If the output of a Python model is very large and you cannot use Spark, it may be helpful to split the output into multiple batches.

With Pandas or other single machine DataFrame libraries, all data is stored in memory. Instead of returning a single DataFrame instance, you can return multiple instances using the Python generator API. This minimizes the memory footprint by reducing the size of data loaded into memory at any given time.

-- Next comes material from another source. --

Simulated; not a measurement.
{"formula": "CsBe2VCl8", "space_group": "R-3", "property": "orbital make-up of the electronic states", "method": {"name": "r²SCAN+U+rVV10 (U = 1 eV on V), with Löwdin's projections of the states", "program": "our DFT code", "known_error": "In our tests on eleven compounds of Cr to Ni, VASP's U, which acts on other orbitals than our DFT code's, gave the d states 1 to 9 points more of the valence edge, in one made the lowest empty state another band's, and moved the d states' centre up by up to 0.4 eV and the anion's p down by up to 0.6 in the five where those were compared, while another choice of orbitals often changes a share by 10 to 60% of itself."}, "notes": ["Our DFT code projects the states on free atoms' orbitals, made orthogonal by Löwdin's method, and our own script averages over energy, so counts and shares are approximate.", "A shell's centre is the mean energy of the middle 80% of its filled states, over all its element's atoms, and its marks are the means around their 10% and 90% points. Its count includes its share of the bonds, so a formally empty shell has one too.", "Energies are from the valence-band top, and states are counted down to −17 eV. A shell may have gaps between its marks, so its centre is a mean and needn't be a level. Weight in a distant band can pull a mark far out, and the centre too.", "The U lowers the filled states of the shell that it acts on and raises the empty ones, so these figures depend on its size.", "The shares of the highest filled and the lowest empty state are means over any states that are degenerate with them. Those within 0.3 eV can differ, since a flatter band nearby can outweigh that state.", "The rest of the states lies in shells that aren't named, such as most elements' outer s, or in no orbital, as between the atoms. Most metals' empty p shells aren't projected on, so their neighbours' counts and shares take in part of that weight.", "The empty d shell of Cs isn't projected on, so the other atoms' shares take in part of that weight.", "These states are calculated without spin–orbit coupling, which would split Cs 5p.", "The remaining notes are on the crystal's structure and ground state.", "In our tests on five chlorides and bromides, the gap in r²SCAN with a U was up to 1.5 eV too narrow.", "r²SCAN+U+rVV10 can choose the wrong magnetic order, or give one to a crystal that really has none."], "caution": "The crystal's structure or ground state is in some doubt; see the notes after the results.", "structure": {"cell": {"a": 5.988, "c": 26.972}, "sites": [["Cs", "3a", 0, 0, 0], ["Be", "6c", 0, 0, 0.2426], ["V", "3b", 0, 0, 0.5], ["Cl", "6c", 0, 0, 0.3145], ["Cl", "18f", 0.0004, 0.3464, 0.1153]], "relaxed_in": "r²SCAN+U+rVV10 (U = 1 eV on V)", "starting_structure": "a calculated one from the Alexandria database"}, "values": {"filled_shells": {"Cs 5p": {"electrons_per_atom": 6.0, "centre_eV": -5.88, "lower_mark_eV": -6.0, "upper_mark_eV": -5.2}, "V 3d": {"electrons_per_atom": 3.4, "centre_eV": -1.89, "lower_mark_eV": -4.9, "upper_mark_eV": -0.1}, "Cl 3p": {"electrons_per_atom": 5.4, "centre_eV": -2.13, "lower_mark_eV": -4.3, "upper_mark_eV": -0.6}}, "shares_within_0.3_eV_of_the_valence_band_top_percent": {"Cl 3p": 74, "V 3d": 23, "the rest": 2}, "shares_within_0.3_eV_of_the_conduction_band_bottom_percent": {"V 3d": 83, "Cl 3p": 15, "the rest": 2}, "shares_of_the_highest_filled_state_percent": {"Cl 3p": 51, "V 3d": 48, "the rest": 1}, "shares_of_the_lowest_empty_state_percent": {"V 3d": 88, "Cl 3p": 10, "the rest": 3}, "other_spins_edge_below_the_valence_band_top_eV": 0.19, "other_spins_edge_above_the_conduction_band_bottom_eV": 1.29, "top_and_bottom_have_opposite_spins": false}, "ground_state": {"method": "r²SCAN+U+rVV10", "program": "our DFT code", "energy_above_hull_meV_per_atom": 39, "magnetic_order": "ferromagnetic", "kind_of_order_is_decided_in_this_method": false}, "notes_on_the_results": {"notes": ["The highest energy at which Cs 5p holds most of the states is −5.72 eV, and the next band begins 0.60 eV above that.", "The remaining notes are on the crystal's structure and ground state.", "The crystal's relaxation moved far from the starting structure.", "The magnetic order is undecided, since the lowest states are too close to rank with confidence.", "The electrons with a U may settle in several states, and this is the lowest that a search found in this cell."]}, "run_times": {"this_property": ["Our DFT code, r²SCAN+U+rVV10 single point with density of states (12 atoms, 5×5×5 k-mesh, 11×11×11 k-mesh for the density of states, spin-polarised): 95 s on 16 vCPUs (Intel Xeon)."]}}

This examples uses the Python generator yield to batch the model output:

@model(
    "docs_example.batching",
    columns={
        "id": "int",
    },
)
def execute(
    context: ExecutionContext,
    start: datetime,
    end: datetime,
    execution_time: datetime,
    **kwargs: t.Any,
) -> pd.DataFrame:
    # get the upstream model's table name
    table = context.resolve_table("upstream_model")

    for i in range(3):
        # run 3 queries to get chunks of data and not run out of memory
        df = context.fetchdf(f"SELECT id from {table} WHERE id = {i}")
        yield df

Serialization

SQLMesh executes Python code locally where SQLMesh is running by using our custom serialization framework.